MovieBob said:
Junk Drawer Rises
This week, Moviebob takes a look at Wreck-It Ralph, the Super Mario franchise, and Django Unchained.
Watch Video
Ugh... here I go again. Let me start off by saying that people have a right to make whatever movies they want and that the following is just a general response to historical inaccuracy, partially as a means of venting and partially in the vain hopes that I might actually encourage someone to think for themselves and reexamine what they've been told about American history.
Now with those preliminary remarks out of the way...

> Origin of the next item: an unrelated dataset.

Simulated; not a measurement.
{"formula": "Ag2HfTeO6", "space_group": "R3", "property": "Seebeck coefficient against doping and temperature", "of": {"carriers": "electrons"}, "method": {"name": "Boltzmann equation at a constant relaxation time, on HSE06's bands with spin–orbit coupling, as our own script fitted them to its levels and r²SCAN's", "program": "The DFT code and BoltzTraP2 26.3.1", "known_error": "In our only tests with gaps over 1 eV in r²SCAN, on three oxides and TiCoSb, whose gaps reach 2.2 eV, it fell short of all 14 measured coefficients, typically by a third."}, "notes": ["BoltzTraP2 interpolated the bands from 220 k-points that symmetry leaves distinct, and misses further points near the edges by about 1 meV.", "Each mass is that of one parabolic band with as many electrons and the same conductivity or Seebeck coefficient.", "The values without an axis are for grains of all orientations side by side.", "While one sign of carrier conducts, the coefficient depends on how the relaxation time changes with energy, and not on its length. The second set of values has scattering in proportion to the density of states, which in doped crystals missed measurements by more, nearly always falling short, and sometimes had the wrong sign.", "The highest power factor is sought among the dopings of 10¹⁷ to 10²¹ per cm³ that give the coefficient the carriers' own sign, and leave the Fermi level within 0.5 eV of the gap.", "Doping only moves the Fermi level in the static crystal's bands, which is crude at 10²¹ per cm³. Phonon drag and polarons are left out, and whether the crystal can be so doped or so heated isn't calculated.", "The remaining notes are on the crystal's structure and ground state.", "r²SCAN puts Cu's and Ag's filled d levels too high, so such a compound's gap is typically 0.8 to 1.5 eV too narrow, and can close."], "caution": "Some of these results are doubtful; see the notes after them.", "values": {"net_doping_per_cm3": [1e+18, 1e+19, 1e+20, 1e+21], "seebeck_coefficient_microvolt_per_K": {"300 K": [-369, -182, -54, null], "600 K": [-460, -266, -102, null], "900 K": [-514, -318, -141, null]}, "seebeck_coefficient_with_scattering_by_density_of_states_microvolt_per_K": {"300 K": [-319, -140, -32, null], "600 K": [-409, -218, -65, null], "900 K": [-461, -266, -96, null]}, "seebeck_coefficient_by_axis_microvolt_per_K": {"a": {"300 K": [-369, -182, -54, null], "600 K": [-460, -266, -103, null], "900 K": [-515, -319, -142, null]}, "c": {"300 K": [-368, -181, -53, null], "600 K": [-458, -263, -99, null], "900 K": [-510, -314, -136, null]}}, "conductivity_over_relaxation_time_1e18_per_ohm_m_s": {"300 K": [0.073, 0.72, 6.7, null], "600 K": [0.07, 0.7, 6.6, null], "900 K": [0.068, 0.67, 6.4, null]}, "conductivity_over_relaxation_time_by_axis_1e18_per_ohm_m_s": {"a": {"300 K": [0.079, 0.79, 7.4, null], "600 K": [0.077, 0.76, 7.2, null], "900 K": [0.074, 0.74, 7.1, null]}, "c": {"300 K": [0.061, 0.6, 5.4, null], "600 K": [0.058, 0.57, 5.3, null], "900 K": [0.055, 0.55, 5.1, null]}}, "fermi_level_above_the_conduction_band_bottom_eV": {"300 K": [-0.04, 0.03, 0.19, null], "600 K": [-0.15, -0.02, 0.18, null], "900 K": [-0.27, -0.08, 0.16, null]}, "conductivity_mass_in_electron_masses": {"300 K": [0.39, 0.39, 0.42, null], "600 K": [0.4, 0.4, 0.43, null], "900 K": [0.42, 0.42, 0.44, null]}, "seebeck_mass_in_electron_masses": {"300 K": [0.38, 0.38, 0.39, null], "600 K": [0.38, 0.39, 0.4, null], "900 K": [0.39, 0.39, 0.4, null]}, "highest_power_factor_over_relaxation_time_1e10_W_per_m_K2_s": {"300 K": 2.6, "600 K": 7.1, "900 K": 13}, "doping_at_that_power_factor_per_cm3": {"300 K": 2e+19, "600 K": 6e+19, "900 K": 1e+20}, "seebeck_coefficient_at_that_power_factor_microvolt_per_K": {"300 K": -134, "600 K": -134, "900 K": -136}, "gap_of_these_bands_eV": 2.31}, "structure": {"cell": {"a": 5.444, "c": 16.259}, "sites": [["Ag", "3a", 0, 0, 0], ["Ag", "3a", 0, 0, 0.2729], ["Hf", "3a", 0, 0, 0.4749], ["Te", "3a", 0, 0, 0.7951], ["O", "9b", 0.0625, 0.6991, 0.5335], ["O", "9b", 0.0658, 0.344, 0.398]], "relaxed_in": "r²SCAN", "starting_structure": "a calculated one, made by putting other elements into a structure from the Materials Project or the Crystallography Open Database and relaxing it with the learned potential PET-OMat"}, "ground_state": {"method": "r²SCAN", "program": "dft", "energy_above_hull_meV_per_atom": 42, "magnetic_order": "none"}, "notes_on_the_results": {"notes": ["The bands are r²SCAN's, corrected by a fit to HSE06's own levels at 37 k-points. Near the edges the fit misses a point that is left out of it by about 2 meV, on average.", "The bands have a gap of 2.31 eV, against a gap of 1.14 eV in r²SCAN with spin–orbit coupling.", "Within 0.3 eV of their bottom, the conduction bands have minima at Γ (one valley).", "A null Seebeck coefficient at one doping is where the Fermi level would lie over 0.5 eV beyond the gap, which wasn't calculated."]}, "run_times": {"this_property": ["r²SCAN+SOC single point with band energies, 6 runs (10 atoms, 81 k-points): from 7 s (bands at 5 k-points) to 25 s (bands at 69 k-points) on 16 vCPUs, summing to 82 s.", "Gaussian-process model of a hybrid's correction to the bands, 3 runs: 1 to 2 s each on 4 vCPUs (Intel Xeon), summing to 4 s.", "HSE06+SOC single point with band energies, 2 runs (10 atoms, 25 k-points, light settings): 84 s (bands at 14 k-points) and 2.5 min (bands at 18 k-points) on 16 vCPUs.", "BoltzTraP2, band interpolation and Boltzmann transport (10 atoms, 14 bands, 220 irreducible k-points): 11 s on 4 vCPUs (Intel Xeon).", "BoltzTraP2, band interpolation and search for valleys (10 atoms, 14 bands, 220 irreducible k-points): 4 s on 4 vCPUs (Intel Xeon).", "Together these used 85 vCPU-minutes."]}}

WARNING, INCOMING HISTORICAL RANT
What popular movies always fail to mention is the fact that only the wealthiest 10% of southerners owned slaves, and that the slavery-based plantation system was essentially a huge economic hegemony that prevented less wealthy landowners from becoming successful. Take a wild guess who were the officers and who were the (most likely drafted) enlisted men in the Civil War. Saying that most of the Southerners who fought and died for the Confederacy did it because they loved slavery and wanted to own slaves one day is pretty much the same as saying that all the Americans who fought in Vietnam did it because they loved capitalism and wanted to become CEOs one day.
Add to this the fact that the South was economically devastated by the war and never recovered (Reconstruction, although a genuine good in its intention to integrate and acclimate the former slaves into Southern society, did little-to-nothing to repair the overall damage to the Southern infrastructure after the Civil War), and you can start to see why the constant berating of Southerners as evil uneducated hicks might be considered a bit unfair. It's pretty easy to make fun of someone for being uneducated after you've burnt down their schools.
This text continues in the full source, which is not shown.